Robert Schultz, author of six books and an exhibiting artist, has received a National Endowment for the Arts Literature Award, the Virginia Quarterly Review’s Emily Clark Balch Prize for Poetry, Cornell University’s Corson Bishop Poetry Prize, and awards for his artworks.
His books include three collections of poetry (Vein Along the Fault, Winter in Eden, Ancestral Altars), a novel (The Madhouse Nudes), a work of nonfiction (We Were Pirates: a Torpedoman’s Pacific War, with James Shell), an art book (War Memoranda: Photography, Walt Whitman, and Memorials, with Binh Danh), and a book of poems and art (Ancestral Altars, also with Binh Danh).
In art, Schultz’s media include cameraless photography (chlorophyll prints, scanography) and artist’s books. A longtime and ongoing collaboration with Binh Danh has produced an exhibition, “War Memoranda: Photography, Walt Whitman, and Renewal,” and two books. Schultz’s chlorophyll prints have been featured by LensCulture and are held by the Library of Congress, the Albert and Shirley Small Special Collections Library at the University of Virginia, the Phillips Museum at Franklin & Marshall College, and by private collectors in the US and abroad. His “Being Seen” series of portraits has earned Juror’s Award, Gold Medal, and portfolio prize recognition.
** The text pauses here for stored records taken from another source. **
N -2.572 -8.152 6.389
N 3.371 -6.531 6.386
N 3.373 -3.267 6.385
N -5.823 -11.436 6.52
N 0.1 -9.801 6.517
N -5.822 -8.169 6.52
N 6.026 -8.169 6.491
N 0.156 -6.574 6.523
N -5.783 -4.898 6.532
N -2.517 -4.896 6.506
N 6.025 -4.898 6.496
N 0.159 -3.217 6.517
N 6.027 -1.625 6.492
Al 5.059 -9.804 7.124
Al 5.073 -6.533 7.13
Ru -0.692 -4.895 7.141
Al 5.073 -3.262 7.131
Al -0.882 -11.397 7.158
Al -0.884 -8.206 7.159
Al -4.062 -11.433 7.504
Al 1.893 -9.805 7.51
Al -4.062 -8.174 7.505
Al 1.946 -6.554 7.539
Al 1.946 -3.243 7.537
Al -4.051 -14.709 7.586
N 2.008 -11.431 8.502
N 2.008 -8.179 8.502
N 1.976 -4.898 8.484
N -1.423 -11.434 9.015
N -1.424 -8.171 9.015
Y 0.439 -14.711 10.059

A periodic cell (Al26N36RuY9, net moment 1 μB), relaxed in HSE06:
72
Lattice="0 -9.8123 0 9.1326 0 5.0285 -8.6343 -4.9061 5.0669" pbc="T T T"
N 0.135 -8.192 1.308
N 0.147 -4.897 1.333
N 0.133 -1.603 1.308
Al 1.846 -8.184 2.06
Al 1.858 -4.896 2.067
Al 1.845 -1.609 2.059
Al -1.334 -8.169 2.448
Al -1.337 -4.9 2.439
Al -1.334 -1.629 2.45
Al 4.556 -9.804 2.547
N -1.233 -9.805 3.44
N -1.222 -6.53 3.439
N 4.715 -4.898 3.414
N -1.225 -3.271 3.44
N 4.641 -8.126 3.472
N 4.638 -1.668 3.474
N 1.275 -8.179 3.911
N 1.319 -4.896 3.932
N 1.272 -1.613 3.909
N -4.627 -9.802 3.977
N 7.016 -9.802 4.05
N -4.61 -6.519 3.997
N -4.611 -3.273 3.997
Al 0.388 -9.802 4.431
Al 0.415 -6.534 4.415
Al 6.328 -4.896 4.444
Al 0.413 -3.26 4.414
Al -5.507 -11.441 4.491
Al -5.508 -8.163 4.491
Al 6.253 -8.136 4.498
Al -5.532 -4.897 4.501
Al 6.252 -1.655 4.499
Y 3.238 -4.9 5.042
Y 3.15 -11.454 5.069
Y -8.622 -11.442 5.062
Y -2.707 -9.802 5.061
Y -8.623 -8.165 5.062
Y 3.156 -8.157 5.069
Y -2.676 -6.487 5.093
Y -2.678 -3.305 5.093
N -2.564 -11.457 6.392
N 3.361 -9.806 6.383
N -2.565 -8.146 6.392
N 0.21 -6.613 6.421
N 3.389 -6.521 6.396
N 3.39 -3.279 6.395
N 0.212 -3.178 6.421
N -5.823 -11.439 6.509
N 0.11 -9.801 6.509
N -5.823 -8.166 6.508
N 6.021 -8.155 6.532
N -5.797 -4.897 6.533
N -2.576 -4.897 6.545
N 6.041 -4.897 6.494
N 6.023 -1.639 6.532
Al -0.851 -11.426 7.134
Al 5.064 -9.804 7.131
Al -0.852 -8.177 7.135
Al 5.082 -6.527 7.146
Al 5.082 -3.267 7.146
Ru -0.731 -4.894 7.173
Al -4.061 -11.439 7.505
Al 1.894 -9.805 7.509
Al -4.062 -8.168 7.505
Al 1.915 -6.544 7.497
Al 1.917 -3.254 7.498
N 2.013 -11.441 8.489
N 2.013 -8.169 8.488
N 1.965 -4.899 8.475
N -1.42 -11.447 9.008
N -1.422 -8.156 9.008
Y 0.392 -14.71 10.032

Schultz, a native Iowan, has worked as a truck driver, house painter, and editor. He attended Luther College and received MFA and PhD degrees at Cornell University. In 1985 he returned to Luther, where he taught for 19 years. He also has taught at Cornell and at the University of Virginia. From 2004 through 2018 he was the John P. Fishwick Professor of English at Roanoke College in Salem, Virginia. Currently he works full time as a writer and artist.